Like so many in the San Antonio community, Joe Glawson started and ended his military career at Kelly Air Force Base.
Originally from Commerce, Texas, Glawson began as a 19-year-old apprentice at Kelly in 1942, fought in World War II, and returned to the base where he worked his way up the ladder and retired as a branch supervisor in 1977. He was one of many in the community who established long, fruitful careers at Kelly, a place credited by many as one of the city’s largest economic drivers in history. At one point the base employed about 25,000 people, ranging in occupation type.
“It was good to me,” Glawson, 95, told the Rivard Report. “I can’t ever complain about it.”
On Saturday, he and hundreds of other men and women who worked at Kelly over the years celebrated the base’s 100th anniversary. The celebration, hosted by Port San Antonio at Floore’s Country Store, was meant to thank and honor all of those who served at the base, which closed in 1995, and look ahead to its growth as Port San Antonio, a leading, multi-industry job provider in San Antonio.
Over the past two decades, the 1,900-acre space has been incrementally redeveloped into a hub for aerospace, manufacturing, cybersecurity, energy, and more. The Port is home to “over 70 private- and public-sector tenant customers who directly employ about 12,000 people on our campus. That activity in turn contributes over $5 billion annually to the regional economy,” according to its website.

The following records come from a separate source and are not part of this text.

Computed values

PBEsol run on Pt2Cu5Ge [Pbam] finished: volume = 13 Å³/atom
r²SCAN run on CsZnInCl6 [P312], (11-20) slab, film 9.7 angstroms in thickness finished: ionization energy = 7.6 eV
PBEsol run on Ir2Pt [I4/mmm], (100) slab, film 5.5 angstroms in thickness finished: surface energy = 3.0 J/m2
WC run on AlB2-type BaGa2 [P6/mmm] finished: density of states within about 0.4 eV of the Fermi level = 0.626 states/eV per atom
MACE-MPA-0 (machine-learned potential) run on MgPd2Cu [Fm-3m] finished: volume = 15 Å³/atom
HSE06 run on Au3Ag3Al2 [P-62m], (10-10) slab, film 12.5 angstroms in thickness finished: computed band gap = 0.0 eV
PBEsol run on CoPtZn2 [P4/mmm] finished: density of states within about 0.4 eV of the Fermi level = 0.780 states/eV per atom, spin polarisation near the Fermi level = -59.07 %, largest spin moment on one atom = 0.960 μB
PET-OMat-S+D3(BJ) (machine-learned potential) run on ZrPtSSe3 [Pm], neutral S-on-Se antisite (site 3 of 3), 24-atom cell, from the pure elements finished: defect formation energy = -0.4 eV
LDA run on In4Al4PAs7 [R3m], neutral Al vacancy (site 3 of 4), 48-atom cell, from the pure elements (remark: doubtful: it includes the strain energy of another functional's geometry) finished: defect formation energy = 3.5 eV
HSE06 run on MgCd2Zn2O5 [Cm], Hg incorporated on the Zn sublattice (site 2 of 2), site fraction 1/6 finished: substitution energy = 2.9 eV
r2SCAN+rVV10+SOC run on delta-tungsten mononitride, La incorporated on the W sublattice, dopant: La, 25% finished: density of states within about 0.4 eV of the Fermi level = 0.310 states/eV per atom
HSE06 run on In6P5As [P-4m2], Si incorporated on the P sublattice (site 3 of 3), site fraction 1/10 finished: computed widest gap near the Fermi level = 0.889 eV, computed gap between filled and empty levels = 0.000 eV
PBEsol run on PdAuIn2 [P-3m1], (10-10) slab, film 14.5 angstroms in thickness finished: surface energy = 0.8 J/m2
PBEsol run on Ba5Sr2Au2 [P-3m1], (11-20) slab, film 4.5 angstroms in thickness finished: surface energy = 0.4 J/m2
BLYP run on Ba2LaRuO6 [P-1], P substituting for Ru, 1 in 4 (remark: not the ground state; doubtful: it includes the strain energy of another functional's geometry) finished: substitution energy = -1.4 eV
HSE06 run on Sr2MgZn, slab model of the (110) surface, ca. 14 Å thick, in the ordered crystal's own setting, outermost Zn sites occupied by Hg finished: computed band gap = 0.0 eV
LDA run on CsAgS3 [C2/c], Sb incorporated on the S sublattice (6-fold site), site fraction 1/24 finished: net spin moment of the cell = 1 μB, largest spin moment on one atom = 0.626 μB
PBEsol run on LaZnAl [Pnma], (100) surface, 11.5 Å film finished: work function = 4.1 eV
LDA run on OsOCl2 [Immm], N substituting for O, 1 in 9 (remark: doubtful: it includes the strain energy of another functional's geometry) finished: substitution energy = 1.6 eV
LDA run on Cd2Hg3S2Te3 [R3m], (11-20) slab, film 8.8 angstroms in thickness finished: computed smallest direct gap = 0.872 eV
PET-MAD-S 1.6 (machine-learned potential) run on MoSi5C6 [P3m1], neutral Si-site vacancy (site 1 of 5), 48-atom cell, μ_i = μ_i(pure element) finished: defect formation energy = 7.4 eV
r²SCAN run on Zr2MnIr2NiAl2 [P-4m2] finished: lattice constant a = 4.384 Å, lattice constant c = 6.238 Å
r²SCAN run on Pd5AuIn3 [P63/mcm], neutral Au vacancy, 36-atom cell, from the pure elements finished: defect formation energy = 0.8 eV
r²SCAN run on Ca2CdAsSb [Cmc21] finished: mean electron mass = 0.16 m_e
PBEsol run on Sc2SbBi [Pbcm] finished: density of states within about 0.4 eV of the Fermi level = 0.300 states/eV per atom
HSE06 run on TbMn2Si2 [I4/mmm] (remark: not the ground state) finished: density of states within about 0.4 eV of the Fermi level = 0.735 states/eV per atom, spin polarisation near the Fermi level = -73.22 %, largest spin moment on one atom = 5.929 μB; vs lab value: ordered moment = 9 μB (for Tb)
r2SCAN+SOC run on Sc3Pd2Cu [P-3m1], (10-10) slab, film 4.0 angstroms in thickness finished: density of states within about 0.2 eV of the Fermi level = 0.899 states/eV per atom
r²SCAN run on Ta4Al5 [I4/mmm], Zn incorporated on the Al sublattice (next to 8 Al and 4 Ta), site fraction 1/15 finished: lattice constant a = 8.840 Å, lattice constant c = 3.754 Å, mean distance from the doped site to its 12 nearest neighbours = 2.828 Å, change in volume per atom = -0.206 %
PBEsol run on SrSnS2 [P21/m] finished: bulk modulus = 46 GPa
r²SCAN run on Ru3Co [P63/mmc], (10-10) slab, film 4.6 angstroms in thickness finished: work function = 4.9 eV
HLE17 run on Hg3As2Cl2 [P-1], Se substituting for Cl, 1 in 10 finished: computed widest gap near the Fermi level = 0.854 eV, computed gap between filled and empty levels = 0.000 eV
r²SCAN run on FePtCu2 [I-4m2], (100) slab, film 5.5 angstroms in thickness finished: density of states within about 0.2 eV of the Fermi level = 0.648 states/eV per atom, spin polarisation near the Fermi level = -45.44 %, largest spin moment on one atom = 3.469 μB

DFT results

## sphalerite (ZnS), (110) surface, 9.5 Å film
PET-MAD-S 1.6 (machine-learned potential) results
E_surf: 0.55 J/m²

## GaSe, neutral antisite gallium on the selenium sublattice in a sheet, 36-atom cell
DFT (PBEsol) results
remark: doubtful
net spin magnetic moment per cell: 1 Bohr magnetons

## AlPO4 (space group I-4, No. 82), neutral antisite aluminum on the phosphorus sublattice, under -1% of biaxial strain in the (001) plane, 30-atom cell
DFT (r2SCAN) results
computed maximum gap around the Fermi energy: 5.377 eV
computed occupied-unoccupied gap: 1.027 eV
expt.: undoped AlPO4 (phase not stated): optical gap 8.1 eV

## TiNbRu4Al2 (space group R-3m), neutral Al vacancy, 32-atom cell, from the pure elements
DFT (PBEsol) results
defect formation energy: 5.28 eV

## Si3C2Ge (space group I-4m2, No. 119), (100) surface, 4.9 Å film
DFT (r2SCAN) results
E_vac − E_F: 5.09 eV

## LaY3Al8 (space group P-4m2, No. 115)
DFT-LDA results
density of states N(E) averaged over approximately E_F ± 0.4 eV: 0.538 states/eV per atom

## WMoN2 (space group P3m1, No. 156)
AM05 results
density of states N(E) averaged over approximately E_F ± 0.2 eV: 0.643 states/eV per atom
Fermi velocity averaged over the Fermi surface: 3.747 10⁵ m/s

## TiCoGe2Si2 (space group R3m, No. 160), neutral titanium interstitial, 24-atom cell
MS2 results
density of states N(E) averaged over approximately E_F ± 0.4 eV: 0.442 states/eV per atom

## Cu2InAlO4 (space group P2/m, No. 10)
hybrid DFT (HSE06) results
computed maximum gap around the Fermi energy: 2.527 eV
computed occupied-unoccupied gap: 2.527 eV

## SnPb3Se2Te2 (space group I4/mmm, No. 139)
DFT-LDA results
max. Γ phonon freq. (computed cell): 116.3 cm^-1

## ZnCo2S4 (space group I41/amd, No. 141), substitutional antimony impurity at the zinc site, 1 in 4
DFT (PBEsol) results
remark: doubtful
net spin magnetic moment per cell: 0.388 Bohr magnetons
max. atomic spin moment m_s: 0.036 Bohr magnetons

## CuPt-type InGaAs2, (11-20) surface, 8.3 Å film
PET-OMat-S (machine-learned potential) results
E_surf: 0.44 J/m²

## zinc-blende InP
DFT (PBEsol) results
unit cell dimension a: 5.879 angstrom
expt.: a = 5.869 Å (cubic)

## B1 PbSe, (001) surface, 12.5 Å film
DFT (PBE) results
E_surf: 0.16 J/m²

## KLiTa2O6 (space group R3, No. 146), neutral antisite lithium on the tantalum sublattice (site 1 of 2), 30-atom cell, from the pure elements
DFT (PBEsol) results
defect formation energy: 11.95 eV

## Ge4S5Se3 (space group Cm)
PBE+D3 results
remark: doubtful: it includes the strain energy of another functional's geometry
formation energy from the elements: -0.22 eV per atom

## TiNb3Al2C2 (space group P3m1, No. 156), substitutional germanium impurity at the aluminum site (next to 6 Al, 3 Nb and 3 Ti), 1 in 8
DFT (PBE) results
density of states N(E) averaged over approximately E_F ± 0.4 eV: 0.358 states/eV per atom

## Cs2PtH3F3 (space group Fmm2), (110) surface, 12.4 Å film
DFT (r2SCAN) results
extent of the slab's atomic coordinates along the surface normal: 11.74 angstrom
shortest nearest-neighbor distance: 1.537 angstrom

## L12 Pd3Fe (space group Pm-3m, No. 221), (111) surface, 6.6 Å film
LDA (VWN) results
remark: doubtful: it includes the strain energy of another functional's geometry
E_surf: 1.97 J/m²

## SrPdPt4 (space group P-6m2, No. 187)
MACE-MPA-0 (machine-learned potential) results
aggregate shear-wave velocity V_S: 2.040 km s⁻¹
θ_D from elastic constants: 254.7 K

## Ge2Si (space group Pmn21), (100) surface, 8.0 Å film, hydrogen-capped
DFT (PBE) results
ionization energy: 4.59 eV

## Ba3Sr2Ta2Nb2O15 (space group P3m1, No. 156)
DFT (r2SCAN) results
hole eff. mass (directional harmonic avg.): 1.534 m0

## CdI2-type MgI2
hybrid DFT (HSE06) results
computed band-gap energy: 4.48 eV

## In3Ga2P2As3 (space group Imm2, No. 44)
DFT (PBEsol) results
energy of mixing ΔE_mix (reference states: Ga5P2As3 and In5P2As3, both in space group Imm2): 20.40 meV per atom

## AgCuS (space group Cmcm, No. 63), (010) surface, 13.4 Å film
DFT (PBEsol) results
E_surf: 0.42 J/m²

## WP2 (space group Cmc21, No. 36), (010) surface, 5.6 Å film
DFT (PBE) results
density of states N(E) averaged over approximately E_F ± 0.2 eV: 0.760 states/eV per atom

## Ta3WS8, atomically thin sheet
DFT (PBEsol) results
remark: doubtful: it includes the strain energy of another functional's geometry
mixing enthalpy ΔH_mix with respect to TaS2 and WS2 in the same 2D structure: 7.530 meV per atom

## Ni3Zn2Ga (space group P4/mmm)
DFT-LDA results
density of states N(E) averaged over approximately E_F ± 0.2 eV: 0.521 states/eV per atom

## Nb3AlCN3 (space group Pmm2, No. 25)
DFT (r2SCAN) results
formation energy from the elements: -0.99 eV per atom

## hcp Re (space group P63/mmc), neutral Re interstitial, 36-atom cell, from the pure elements
DFT (PBEsol) results
remark: doubtful: the cell's symmetry or starting geometry may have kept it from a lower structure
defect formation energy: 9.71 eV

## NbWS4 (space group Pmmn, No. 59), atomically thin sheet, 1 layer
DFT (PBE) results
remark: doubtful: it includes the strain energy of another functional's geometry
formation energy from the elements: -0.96 eV per atom

## InN (space group F-43m, No. 216), (110) surface, 12.5 Å film
DFT (PBE) results
ionization energy: 5.15 eV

Glawson called Kelly Air Force Base’s evolution into what it is today “amazing,” but still has fond memories of the base as a place that helped introduce him to military service and also welcomed him back from serving his country in World War II.
“I enjoyed going to work everyday because I felt like we were doing something for the country,” he said.
After going through basic training, Glawson was deployed to Europe, where he fought in the Hurtgen Forest on the German-Belgian border. He was wounded during a battle to take the town of Mariaweiler, Germany, and later became a Purple Heart recipient and also received the United States Legion of Honor medal for his role in the liberation of France.
Some of the oldest former Kelly Air Force Base employees are in their nineties, like Glawson.
Like San Antonio, the base has changed and “modernized” a lot over the years, Glawson said. He remembers a Kelly Air Force Base with unpaved, dirt parking lots. He used to have to wait in a line of people to get his pay check. Those were the good ‘ol days, he said, but “I got to see it grow.”
It may not be the same Kelly Air Force Base that he left in the ’70s, but Glawson is pleased that it still sees as much action, collaboration, and innovation as it did at its peak.
The campus is changing, he said, but “I’m just real happy that it’s still here.”